> Work to complete
Print, in exact form, the lines below from the one containing "Nb -4.135 3.243 17.932" through the one containing "P -2.454 8.397 18.785", and omit all others.
----------------
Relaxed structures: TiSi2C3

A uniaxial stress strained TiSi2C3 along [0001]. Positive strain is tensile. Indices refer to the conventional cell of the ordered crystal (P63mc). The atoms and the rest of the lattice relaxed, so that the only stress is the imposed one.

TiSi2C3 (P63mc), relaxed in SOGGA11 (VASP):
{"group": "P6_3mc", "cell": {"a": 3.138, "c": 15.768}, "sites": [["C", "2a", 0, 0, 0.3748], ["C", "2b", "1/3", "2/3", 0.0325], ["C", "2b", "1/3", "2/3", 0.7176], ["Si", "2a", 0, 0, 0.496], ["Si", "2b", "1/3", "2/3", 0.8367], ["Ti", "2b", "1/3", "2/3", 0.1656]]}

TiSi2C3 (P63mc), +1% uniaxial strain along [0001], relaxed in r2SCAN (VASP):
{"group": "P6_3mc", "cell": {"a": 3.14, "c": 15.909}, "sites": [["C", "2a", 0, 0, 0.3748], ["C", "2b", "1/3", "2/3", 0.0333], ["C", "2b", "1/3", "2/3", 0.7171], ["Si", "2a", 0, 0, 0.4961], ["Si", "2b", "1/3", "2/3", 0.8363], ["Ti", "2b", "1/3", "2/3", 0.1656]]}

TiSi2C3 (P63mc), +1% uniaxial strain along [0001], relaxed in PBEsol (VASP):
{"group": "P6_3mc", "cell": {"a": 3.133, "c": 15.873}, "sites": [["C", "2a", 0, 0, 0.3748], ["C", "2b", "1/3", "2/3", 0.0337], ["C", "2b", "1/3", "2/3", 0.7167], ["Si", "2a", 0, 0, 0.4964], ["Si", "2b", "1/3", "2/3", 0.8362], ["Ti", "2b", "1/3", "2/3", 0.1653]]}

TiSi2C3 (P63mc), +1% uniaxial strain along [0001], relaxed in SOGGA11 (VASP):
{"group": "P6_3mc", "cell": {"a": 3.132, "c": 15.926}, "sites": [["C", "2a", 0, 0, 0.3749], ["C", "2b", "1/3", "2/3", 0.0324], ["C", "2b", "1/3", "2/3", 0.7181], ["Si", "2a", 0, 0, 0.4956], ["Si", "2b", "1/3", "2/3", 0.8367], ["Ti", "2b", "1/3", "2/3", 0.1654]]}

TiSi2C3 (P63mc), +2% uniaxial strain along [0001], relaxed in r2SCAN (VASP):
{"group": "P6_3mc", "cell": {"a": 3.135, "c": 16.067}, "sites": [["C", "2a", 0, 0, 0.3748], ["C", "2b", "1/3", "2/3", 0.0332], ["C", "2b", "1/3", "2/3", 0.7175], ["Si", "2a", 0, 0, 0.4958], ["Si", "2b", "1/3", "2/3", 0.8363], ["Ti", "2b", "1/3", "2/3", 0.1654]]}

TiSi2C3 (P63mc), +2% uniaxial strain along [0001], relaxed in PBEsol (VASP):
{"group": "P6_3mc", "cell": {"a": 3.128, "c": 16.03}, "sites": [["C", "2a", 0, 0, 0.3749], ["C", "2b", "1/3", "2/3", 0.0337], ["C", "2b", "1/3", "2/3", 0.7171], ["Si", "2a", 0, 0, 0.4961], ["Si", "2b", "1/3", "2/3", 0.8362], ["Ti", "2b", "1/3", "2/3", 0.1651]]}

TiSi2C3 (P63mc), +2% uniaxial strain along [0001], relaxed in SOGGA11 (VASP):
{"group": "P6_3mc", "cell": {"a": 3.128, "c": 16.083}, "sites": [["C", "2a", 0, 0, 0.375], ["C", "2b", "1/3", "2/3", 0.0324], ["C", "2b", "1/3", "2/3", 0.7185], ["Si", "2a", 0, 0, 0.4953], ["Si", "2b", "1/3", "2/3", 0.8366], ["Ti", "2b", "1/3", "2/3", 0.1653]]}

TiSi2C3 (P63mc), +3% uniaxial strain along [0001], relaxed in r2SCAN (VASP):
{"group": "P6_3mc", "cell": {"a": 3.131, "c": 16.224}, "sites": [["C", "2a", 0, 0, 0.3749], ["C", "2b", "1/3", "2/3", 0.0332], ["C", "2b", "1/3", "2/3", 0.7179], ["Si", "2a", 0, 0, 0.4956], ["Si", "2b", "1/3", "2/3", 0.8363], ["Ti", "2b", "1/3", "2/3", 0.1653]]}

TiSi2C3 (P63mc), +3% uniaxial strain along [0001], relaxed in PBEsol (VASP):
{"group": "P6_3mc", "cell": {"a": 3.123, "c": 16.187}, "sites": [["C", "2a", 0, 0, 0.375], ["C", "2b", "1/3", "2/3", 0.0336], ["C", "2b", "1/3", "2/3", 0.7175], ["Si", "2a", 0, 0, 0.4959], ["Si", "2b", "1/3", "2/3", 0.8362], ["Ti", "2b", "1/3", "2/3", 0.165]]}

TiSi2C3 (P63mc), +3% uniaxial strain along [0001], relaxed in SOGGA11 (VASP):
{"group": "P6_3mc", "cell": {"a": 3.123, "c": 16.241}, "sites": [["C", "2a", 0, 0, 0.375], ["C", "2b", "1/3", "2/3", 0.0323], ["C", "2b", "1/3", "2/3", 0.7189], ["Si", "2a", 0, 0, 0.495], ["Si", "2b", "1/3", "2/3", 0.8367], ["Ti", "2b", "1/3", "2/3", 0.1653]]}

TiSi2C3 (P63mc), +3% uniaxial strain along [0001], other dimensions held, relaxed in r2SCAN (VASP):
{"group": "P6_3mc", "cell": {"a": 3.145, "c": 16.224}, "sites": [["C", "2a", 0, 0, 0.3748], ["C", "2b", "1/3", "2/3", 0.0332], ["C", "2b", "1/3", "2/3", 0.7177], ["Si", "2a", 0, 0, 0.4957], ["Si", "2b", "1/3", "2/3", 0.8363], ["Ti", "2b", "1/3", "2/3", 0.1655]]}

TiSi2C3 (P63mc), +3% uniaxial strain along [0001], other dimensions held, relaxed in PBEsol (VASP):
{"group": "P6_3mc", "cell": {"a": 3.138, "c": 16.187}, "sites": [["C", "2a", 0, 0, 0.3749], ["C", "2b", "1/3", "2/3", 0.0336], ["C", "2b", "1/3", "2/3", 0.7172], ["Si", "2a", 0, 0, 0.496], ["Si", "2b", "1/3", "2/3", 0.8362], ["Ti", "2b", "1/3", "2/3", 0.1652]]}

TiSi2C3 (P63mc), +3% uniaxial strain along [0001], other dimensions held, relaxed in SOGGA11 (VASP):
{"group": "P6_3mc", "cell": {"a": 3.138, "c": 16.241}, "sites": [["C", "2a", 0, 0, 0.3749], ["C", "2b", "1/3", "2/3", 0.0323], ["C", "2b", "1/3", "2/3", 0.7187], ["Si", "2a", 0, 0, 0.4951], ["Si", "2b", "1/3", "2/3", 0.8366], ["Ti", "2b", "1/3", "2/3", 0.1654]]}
----------------
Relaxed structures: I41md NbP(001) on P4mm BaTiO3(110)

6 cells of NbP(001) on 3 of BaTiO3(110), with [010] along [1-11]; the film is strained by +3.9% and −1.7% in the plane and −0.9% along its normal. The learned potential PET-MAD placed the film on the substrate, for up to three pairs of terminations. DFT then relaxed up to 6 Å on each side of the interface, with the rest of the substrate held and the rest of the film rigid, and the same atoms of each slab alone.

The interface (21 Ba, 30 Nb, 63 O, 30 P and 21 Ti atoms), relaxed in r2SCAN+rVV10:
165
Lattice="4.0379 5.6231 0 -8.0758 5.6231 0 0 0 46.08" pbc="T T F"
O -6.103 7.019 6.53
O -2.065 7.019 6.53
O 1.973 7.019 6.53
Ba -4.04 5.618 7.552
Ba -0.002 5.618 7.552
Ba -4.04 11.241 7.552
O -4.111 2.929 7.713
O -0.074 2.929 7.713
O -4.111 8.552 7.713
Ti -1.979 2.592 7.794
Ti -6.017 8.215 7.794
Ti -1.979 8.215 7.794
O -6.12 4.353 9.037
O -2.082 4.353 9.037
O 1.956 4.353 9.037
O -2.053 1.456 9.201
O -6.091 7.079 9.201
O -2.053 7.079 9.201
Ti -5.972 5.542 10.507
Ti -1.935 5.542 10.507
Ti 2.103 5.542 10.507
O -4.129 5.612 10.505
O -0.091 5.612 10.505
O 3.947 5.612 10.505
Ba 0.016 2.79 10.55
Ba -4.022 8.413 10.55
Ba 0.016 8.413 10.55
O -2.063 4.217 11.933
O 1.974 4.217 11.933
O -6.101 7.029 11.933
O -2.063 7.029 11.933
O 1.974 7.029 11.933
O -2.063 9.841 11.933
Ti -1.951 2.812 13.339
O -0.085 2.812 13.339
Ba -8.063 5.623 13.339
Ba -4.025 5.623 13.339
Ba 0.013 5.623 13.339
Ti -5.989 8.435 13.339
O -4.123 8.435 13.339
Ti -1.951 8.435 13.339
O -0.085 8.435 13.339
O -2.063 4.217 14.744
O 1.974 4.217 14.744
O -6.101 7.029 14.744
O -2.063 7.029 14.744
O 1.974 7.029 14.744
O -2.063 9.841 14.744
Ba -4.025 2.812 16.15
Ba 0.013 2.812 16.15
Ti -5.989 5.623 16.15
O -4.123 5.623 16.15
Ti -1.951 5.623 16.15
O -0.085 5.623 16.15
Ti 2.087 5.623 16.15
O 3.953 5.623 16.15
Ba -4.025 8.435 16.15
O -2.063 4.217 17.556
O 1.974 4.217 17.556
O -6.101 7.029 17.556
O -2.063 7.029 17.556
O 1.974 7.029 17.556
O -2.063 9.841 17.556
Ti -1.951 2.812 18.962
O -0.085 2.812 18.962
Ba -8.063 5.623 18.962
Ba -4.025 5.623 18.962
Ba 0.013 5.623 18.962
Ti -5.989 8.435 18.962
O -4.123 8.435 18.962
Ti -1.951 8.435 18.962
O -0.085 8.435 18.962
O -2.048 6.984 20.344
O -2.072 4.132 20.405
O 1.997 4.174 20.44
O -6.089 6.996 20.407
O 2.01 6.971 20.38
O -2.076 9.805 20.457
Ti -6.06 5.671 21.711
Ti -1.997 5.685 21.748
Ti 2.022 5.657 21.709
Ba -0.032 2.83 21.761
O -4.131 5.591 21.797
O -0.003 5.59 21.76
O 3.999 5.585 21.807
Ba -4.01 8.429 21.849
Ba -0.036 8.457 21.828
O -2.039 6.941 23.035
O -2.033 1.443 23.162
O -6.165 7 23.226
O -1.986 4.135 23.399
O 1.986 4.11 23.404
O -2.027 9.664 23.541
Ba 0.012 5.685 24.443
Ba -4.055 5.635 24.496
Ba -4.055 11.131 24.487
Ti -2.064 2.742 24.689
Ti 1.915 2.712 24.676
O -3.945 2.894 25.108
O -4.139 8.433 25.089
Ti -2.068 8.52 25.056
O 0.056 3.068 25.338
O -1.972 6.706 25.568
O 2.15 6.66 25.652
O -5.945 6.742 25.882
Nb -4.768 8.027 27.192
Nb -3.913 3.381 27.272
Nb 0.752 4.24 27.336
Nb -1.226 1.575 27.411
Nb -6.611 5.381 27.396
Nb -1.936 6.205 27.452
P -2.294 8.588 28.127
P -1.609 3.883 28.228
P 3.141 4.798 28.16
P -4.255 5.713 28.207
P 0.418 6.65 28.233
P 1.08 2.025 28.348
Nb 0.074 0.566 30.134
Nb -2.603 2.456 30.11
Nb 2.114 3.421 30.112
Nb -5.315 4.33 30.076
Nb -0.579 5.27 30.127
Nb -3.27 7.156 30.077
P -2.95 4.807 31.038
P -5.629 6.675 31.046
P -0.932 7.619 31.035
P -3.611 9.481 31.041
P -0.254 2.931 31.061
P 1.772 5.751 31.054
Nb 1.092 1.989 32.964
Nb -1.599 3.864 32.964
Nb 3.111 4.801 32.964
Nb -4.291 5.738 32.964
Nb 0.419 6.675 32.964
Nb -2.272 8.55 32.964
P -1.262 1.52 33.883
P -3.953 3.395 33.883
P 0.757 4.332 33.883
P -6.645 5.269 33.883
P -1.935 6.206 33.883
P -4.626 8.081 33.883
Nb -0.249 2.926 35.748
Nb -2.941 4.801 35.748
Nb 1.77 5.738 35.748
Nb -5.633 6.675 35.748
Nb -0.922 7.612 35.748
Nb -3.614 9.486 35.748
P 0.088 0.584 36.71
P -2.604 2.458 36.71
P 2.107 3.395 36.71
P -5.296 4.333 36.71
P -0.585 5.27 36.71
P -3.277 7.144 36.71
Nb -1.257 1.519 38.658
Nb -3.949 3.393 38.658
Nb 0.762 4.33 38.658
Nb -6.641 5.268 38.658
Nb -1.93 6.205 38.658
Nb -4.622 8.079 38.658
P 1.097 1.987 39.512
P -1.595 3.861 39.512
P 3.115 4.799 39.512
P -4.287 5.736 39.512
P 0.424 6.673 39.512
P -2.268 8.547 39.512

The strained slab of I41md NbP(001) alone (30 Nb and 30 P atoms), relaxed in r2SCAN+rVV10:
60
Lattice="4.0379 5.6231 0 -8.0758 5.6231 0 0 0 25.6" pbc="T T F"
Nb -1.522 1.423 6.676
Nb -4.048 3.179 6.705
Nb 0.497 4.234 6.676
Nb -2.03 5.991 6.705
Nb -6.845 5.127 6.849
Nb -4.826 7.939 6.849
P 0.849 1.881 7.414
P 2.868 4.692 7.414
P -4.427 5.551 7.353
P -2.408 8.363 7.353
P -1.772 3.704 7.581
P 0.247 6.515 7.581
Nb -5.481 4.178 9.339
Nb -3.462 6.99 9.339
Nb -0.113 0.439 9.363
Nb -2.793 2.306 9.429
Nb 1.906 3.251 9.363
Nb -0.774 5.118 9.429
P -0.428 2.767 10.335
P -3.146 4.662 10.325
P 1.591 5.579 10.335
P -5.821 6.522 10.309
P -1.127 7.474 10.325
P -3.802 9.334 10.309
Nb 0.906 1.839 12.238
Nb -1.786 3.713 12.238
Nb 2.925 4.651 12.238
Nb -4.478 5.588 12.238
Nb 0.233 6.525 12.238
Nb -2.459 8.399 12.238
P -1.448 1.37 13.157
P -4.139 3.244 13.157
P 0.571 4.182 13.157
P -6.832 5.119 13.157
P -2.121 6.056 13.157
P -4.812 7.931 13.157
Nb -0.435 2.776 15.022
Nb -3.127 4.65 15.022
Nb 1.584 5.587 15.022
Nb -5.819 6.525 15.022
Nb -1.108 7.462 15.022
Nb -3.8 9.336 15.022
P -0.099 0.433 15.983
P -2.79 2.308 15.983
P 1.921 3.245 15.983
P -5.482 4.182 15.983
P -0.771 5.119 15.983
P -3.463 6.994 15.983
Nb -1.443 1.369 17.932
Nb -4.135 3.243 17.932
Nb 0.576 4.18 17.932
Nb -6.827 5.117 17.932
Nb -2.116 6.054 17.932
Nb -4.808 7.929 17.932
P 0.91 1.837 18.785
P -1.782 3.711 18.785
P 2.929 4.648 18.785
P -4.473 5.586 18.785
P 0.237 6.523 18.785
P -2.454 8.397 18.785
----------------
> Answer to this exercise
Nb -4.135 3.243 17.932
Nb 0.576 4.18 17.932
Nb -6.827 5.117 17.932
Nb -2.116 6.054 17.932
Nb -4.808 7.929 17.932
P 0.91 1.837 18.785
P -1.782 3.711 18.785
P 2.929 4.648 18.785
P -4.473 5.586 18.785
P 0.237 6.523 18.785
P -2.454 8.397 18.785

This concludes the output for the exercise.